There are advantages to filing first because, among other reasons, you can get court orders, ex-parte orders (“ex-parte”is latin for “without a hearing”), for custody and parenting time, child support, whatever else you might want. You will then file your divorce case in the circuit court, not the local district court. So when you file for divorce, everyone who lives in your county files a divorce in the same building, the circuit court. In some counties you file it online, but either way, you pay a filing fee of $175 if there are no minor children, or $255 if there are minor children. If you file in person, you get the documents stamped and filed, the court assigns a case number, they randomly assign it to a judge, and then you’re up and running! Now you have a divorce case filed. If it’s online you need to wait to get a response and then go forward from there.

Once you’ve got everything filed and your paperwork is done, your next step is to get your wife served with papers. You have 90 days to get her served according to the court rules.  You don’t have to do it right away, the timing of that of course is up to you, and by having her served, what we’re talking about is what’s called “service of process.” Your wife is required to be given notice of your divorce case to go forward with the divorce process. There are different methods of having someone served with papers, all of which are valid.  You could have someone hand it to her, and then they can sign the back of the summons, which is called the “return of service.” So the person who served your wife with papers will sign the document that says that they verify that they’ve served her on whatever day and time. Typically a summons is a two-sided document or two-page document. Anyone over eighteen years of age is qualified to serve your wife with court papers.  The only adult who cannot do it is you, because you’re a party to the lawsuit.  Another option is to have your wife sign an acknowledgement of service. There are other methods for service as well, but these are your best choices.

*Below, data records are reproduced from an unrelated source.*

{"formula": "WMo (010) surface", "sg": "Cmmm", "case": "slab thickness = 6.7 Å", "xc": "DFT-LDA", "remark": "doubtful: it includes the strain energy of another functional's geometry", "surface formation energy [J/m2]": 3.66}
{"formula": "Sc3InGa2N6", "sg": "Cm", "case": "carbon at the nitrogen position (next to 1 Ga and 5 Sc), 1-in-12 replacement", "xc": "DFT (PBE)", "remark": "doubtful: it includes the strain energy of another functional's geometry", "energy of substitution [eV]": 3.91}
{"formula": "Zr4Si5Ge3", "sg": "Cm", "xc": "DFT (PBEsol)", "volume [Å³ per atom]": 16.9}
{"formula": "GeSSe", "case": "neutral Se-on-Ge antisite in a sheet, under -1% of biaxial strain in its plane, 36-atom cell", "xc": "DFT-LDA", "remark": "doubtful", "electron affinity (EA) [eV]": 5.81}
{"formula": "hafnium titanate (001) surface", "sg": "P2/c", "case": "slab thickness = 5.1 Å", "xc": "SevenNet-l3i5 (machine-learned potential)", "surface formation energy [J/m2]": 1.00}
{"formula": "Bh CoPt (11-20) surface", "sg": "P-6m2", "case": "slab thickness = 6.7 Å", "xc": "DFT (PBEsol)", "DOS within ~0.2 eV of EF [states/eV per atom]": 1.379, "spin polarisation near the Fermi level [%]": -71.03, "maximum local spin moment [μ_B]": 1.983}
{"formula": "NaLaHfZrO6", "sg": "I-4", "xc": "DFT (PBEsol)", "volume [Å³ per atom]": 13.2}
{"formula": "BiSb3S3Te3", "case": "neutral sulfur vacancy (next to 2 Bi and 1 Sb) in a sheet, simulation box of 20 atoms", "xc": "LAK", "remark": "doubtful", "VBM depth below vacuum [eV]": 4.96}
{"formula": "SRO", "sg": "Imma", "case": "calcium at the strontium position, 1-in-6 replacement", "xc": "r2SCAN meta-GGA", "remark": "doubtful: it includes the strain energy of another functional's geometry", "energy of substitution [eV]": 0.11}
{"formula": "GeBi2Te4", "sg": "I-4m2", "xc": "PET-OMAD-S (machine-learned potential)", "ω_max(Γ) of the simulation cell [cm^-1]": 109.5}
{"formula": "C54 titanium digermanide", "case": "neutral titanium vacancy, Ge-rich limit, 36-atom supercell", "xc": "r2SCAN meta-GGA", "ΔEf [eV]": 2.08}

Once you’ve got your wife served with papers, then there’s a waiting period, and your wife then has 21-28 days (depending on how she was served) to file an answer.  So she is then on a deadline and must file an answer, or a response to the complaint.  This Answer is then filed with the court, and a copy must be sent to you or your attorney.

Once all that’s been done, you and your wife are required to fill out a verified financial information form. You must complete this state mandated form and sign it under oath.  This is a written financial disclosure of your assets and liabilities.  The form contains details about what it is you own; house, bank accounts, savings, retirement, debts, mortgage, car loan, credit card, student loans, whatever it is. You’re required to disclose what assets you own and their approximate value You’re then required to sign it, file it (not with the court), send a copy to your wife, and then your wife is required to fill out the same form and exchange that information with you.

So that’s an overview of what this would look like at the beginning stages of a divorce case, what you could expect, what it looks like, the specific details, the mechanics. The nuts and bolts of it is hard to say, because it’s different in every county, but filing for divorce involves filing paperwork either electronically or in person and that’s how you initiate a divorce. A divorce is a lawsuit and in that sense it’s like filing any other lawsuit.